RUFINA YATCO vs. JESUALDO GANA - G.R. No. L-3876


RUFINA YATCO vs. JESUALDO GANA
G.R. No. L-3876
March 27, 1909

The plaintiff, as heir to her father, Isidro Yatco, among other properties, received the lands in controversy. In consequence of proceedings in execution brought in by the late Yatco against the spouses Eugenio Andal and Gregoria Faciolco, the said lands were attached and as no bidders appeared at the public auction, they were adjudicated in payment to the execution creditor by an order of the lower court. The corresponding instrument of sale was not executed nor was the execution creditor put in possession of the property until 1902, in compliance with an order issued upon request of the said creditor. The credit of the execution creditor, Yatco, is not recorded in the registry of property, nor were the attached properties charged in the payment of any debts, or entered in the register. The defendant debtor, Andal, had informed the officer who was sent to enforce the order of attachment, that the property now in question had already been sold by him to the defendant, Jesualdo Gana, prior to the date of the attachment. Gana, acquired the said lands from Eugenio Andal by means of a public instrument of purchase and sale. The said instrument was lost during the late insurrection, but appears on the index of the notarial acts executed in La Laguna, on file at the office of the clerk of the Supreme Court.
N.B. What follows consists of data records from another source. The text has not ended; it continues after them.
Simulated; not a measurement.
{"formula": "NpOs2Si2", "space_group": "I4/mmm", "property": "Bader charges", "method": {"name": "r²SCAN, with Bader's analysis of the density", "program": "our DFT code", "known_error": "In our tests on over 100 crystals, our DFT code's and VASP's mean charges of an element differed by 0.01 e in the median, and by about 0.3 e at most, in perchlorates, where our DFT code's match a calculation with all the electrons."}, "notes": ["A Bader charge is not an oxidation state: in a salt it's usually smaller, and in an alloy it also counts how the atoms share the space.", "Our own script averages the atoms' charges, and gives any maximum of the density on a bond between two like atoms of a non-metal or metalloid to those atoms.", "Electrons between the atoms, as in an electride, count as an atom's unless the density has a maximum there.", "The values leave out spin–orbit coupling.", "The remaining notes are on the crystal's structure and ground state.", "A partly filled 5f shell has several states in r²SCAN, and a calculation can end in one that is up to 0.1 eV per atom above the lowest, with another gap and another ranking of the magnetic orders. In our tests, r²SCAN's volumes for metals with moments on uranium, plutonium or americium ran from 6% too small to 15% too large.", "The ground state's moments on neptunium are the spins alone, without the orbital moments that spin–orbit coupling brings. The real moments on neptunium, and their order, may be quite different, and in many such metals they vanish.", "DFT can miss strong correlation in the 5f bands of neptunium, so the real states at the Fermi level may be quite different.", "r²SCAN can give a metal moments that are too large, or that the real one lacks, and can choose the wrong order."], "values": {"mean_charges_e": {"Np": 1.6, "Os": -1.44, "Si": 0.64}, "mean_basin_volumes_Å3": {"Np": 19.5, "Os": 20.6, "Si": 11.9}}, "structure": {"cell": {"a": 4.183, "c": 9.662}, "sites": [["Np", "2a", 0, 0, 0], ["Os", "4d", 0, 0.5, 0.25], ["Si", "4e", 0, 0, 0.3699]], "relaxed_in": "r²SCAN", "starting_structure": "a calculated one from the Materials Project"}, "ground_state": {"method": "r²SCAN", "program": "our DFT code", "energy_above_hull_meV_per_atom": 0, "magnetic_order": "ferromagnetic", "kind_of_order_is_decided_in_this_method": false}, "run_times": {"this_property": ["Our DFT code, r²SCAN single point with Bader charges (10 atoms, 576 k-points, spin-polarised): 2.1 min on 16 vCPUs (AMD EPYC)."]}}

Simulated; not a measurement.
{"formula": "CaCo4(TeO3)4Cl2", "space_group": "C2/c", "property": "a calculation that gave no result", "of": {"calculation": "the peeling of one layer"}, "method": {"name": "the peeling of one layer, for the crystal as relaxed in r²SCAN+U+rVV10 (U = 2.3 eV on Co)", "program": "The DFT code for the ground state"}, "notes": ["The remaining notes are on the crystal's structure and ground state.", "In our tests on oxides, the gap in r²SCAN with a U missed measured ones by 0.5 eV on average, and was about as often too wide as too narrow.", "r²SCAN+U+rVV10 can choose the wrong magnetic order, or give one to a crystal that really has none."], "caution": "Some of these results are doubtful; see the notes after them.", "structure": {"cell": {"a": 19.449, "b": 5.307, "c": 16.831, "beta": 124.7}, "sites": [["Ca", "4e", 0, 0.2291, 0.25], ["Co", "8f", 0.001, 0.274, 0.6134], ["Co", "8f", 0.0975, 0.2869, 0.4854], ["Te", "8f", 0.1266, 0.1925, 0.14], ["Te", "8f", 0.1529, 0.1981, 0.8789], ["Cl", "8f", 0.2463, 0.1866, 0.6073], ["O", "8f", 0.0378, 0.3491, 0.1369], ["O", "8f", 0.0729, 0.1105, 0.5756], ["O", "8f", 0.0827, 0.0079, 0.397], ["O", "8f", 0.0858, 0.4719, 0.8643], ["O", "8f", 0.0942, 0.1079, 0.7486], ["O", "8f", 0.1011, 0.3597, 0.0277]], "relaxed_in": "r²SCAN+U+rVV10 (U = 2.3 eV on Co)", "starting_structure": "a measured one from the Crystallography Open Database"}, "ground_state": {"method": "r²SCAN+U+rVV10", "program": "dft", "energy_above_hull_meV_per_atom": 2, "magnetic_order": "ferrimagnetic"}, "notes_on_the_results": {"notes": ["Those differ slightly, which adds to the error of any difference between the runs, and can by itself fail a check.", "One of the crystal's layers was to be taken out into vacuum, but its electrons with a U went into other orbitals than they fill in the crystal.", "The remaining notes are on the crystal's structure and ground state.", "Its opposed Co moments are equal, as in an antiferromagnet, and it counts as ferrimagnetic only because no symmetry relates their sites."]}, "run_times": {"this_calculation": ["r²SCAN+U+rVV10 single point (46 atoms, 40 k-points, spin-polarised): 4.4 min on 4 vCPUs (Intel Xeon Platinum 8175M).", "r²SCAN+U+rVV10 single point (46 atoms, 10 k-points, spin-polarised, cell with vacuum): 2.0 min on 16 vCPUs (AMD EPYC).", "r²SCAN+U+rVV10 relaxation in a fixed cell (46 atoms, 10 k-points, spin-polarised, cell with vacuum, 9 steps): 4.9 min on 16 vCPUs (AMD EPYC).", "r²SCAN+U+rVV10 relaxation in a fixed cell (46 atoms, 10 k-points, spin-polarised, cell with vacuum, 12 steps): 8.1 min on one H100 GPU.", "Together these used 2.1 vCPU-hours and 8.1 min of an H100."]}}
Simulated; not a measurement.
{"formula": "Ir5Zn2GeB2", "space_group": "P4/mbm", "property": "Bader charges", "method": {"name": "r²SCAN, with Bader's analysis of the density", "program": "our DFT code", "known_error": "In our tests on over 100 crystals, our DFT code's and VASP's mean charges of an element differed by 0.01 e in the median, and by about 0.3 e at most, in perchlorates, where our DFT code's match a calculation with all the electrons."}, "notes": ["A Bader charge is not an oxidation state: in a salt it's usually smaller, and in an alloy it also counts how the atoms share the space.", "Our own script averages the atoms' charges, and gives any maximum of the density on a bond between two like atoms of a non-metal or metalloid to those atoms.", "Electrons between the atoms, as in an electride, count as an atom's unless the density has a maximum there.", "The values leave out spin–orbit coupling."], "values": {"mean_charges_e": {"Ir": -0.54, "Zn": 0.82, "Ge": 0.61, "B": 0.21}, "mean_basin_volumes_Å3": {"Ir": 16.7, "Zn": 10.2, "Ge": 10.9, "B": 6.0}}, "structure": {"cell": {"a": 9.382, "c": 2.883}, "sites": [["Ir", "2c", 0, 0.5, 0.5], ["Ir", "8j", 0.0794, 0.2095, 0.5], ["Zn", "4g", 0.1742, 0.6742, 0], ["Ge", "2a", 0, 0, 0], ["B", "4g", 0.3738, 0.8738, 0]], "relaxed_in": "r²SCAN", "starting_structure": "a calculated one from the Alexandria database"}, "ground_state": {"method": "r²SCAN", "program": "our DFT code", "energy_above_hull_meV_per_atom": 37, "magnetic_order": "none"}, "run_times": {"this_property": ["Our DFT code, r²SCAN single point with Bader charges (20 atoms, 352 k-points): 17 s on 16 vCPUs (AMD EPYC)."]}}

Since 1894, the defendant has been in possession of the said properties and has held them as owner until the present day and defendant was not required by the sheriff to deliver the possession of the lands to the representative of the late Yatco.

ISSUE:
Whether or not the purchasers had acquired the ownership and dominion over the purchased thing in accordance with article 1473 of the Civil Code.

HELD:
Yes. The main point is the legitimacy of the sale made by Eugenio Andal to Jesualdo Gana, and the fact that this contract was executed even before the lands that were sold had been judicially attached. The trial court has not committed any error by declaring that Eugenio Andal could validly sell them to Jesualdo Gana and the circumstance that they were subject to the credit of Isidro Yatco against the spouses Andal and Faciolco was not an obstacle to the validity of the sale because they were not subject to the security of the credit as by a real right formally attached to the said lands, but by the mere delivery of the title deeds that the debtors made to the creditors.
There was no bad faith on the part of the purchaser even though it be supposed such existed on the part of the vendor, because it has not been shown in any manner that the purchaser was aware of any impediment to the vendor's lawfully effecting the sale of a thing that belonged to him.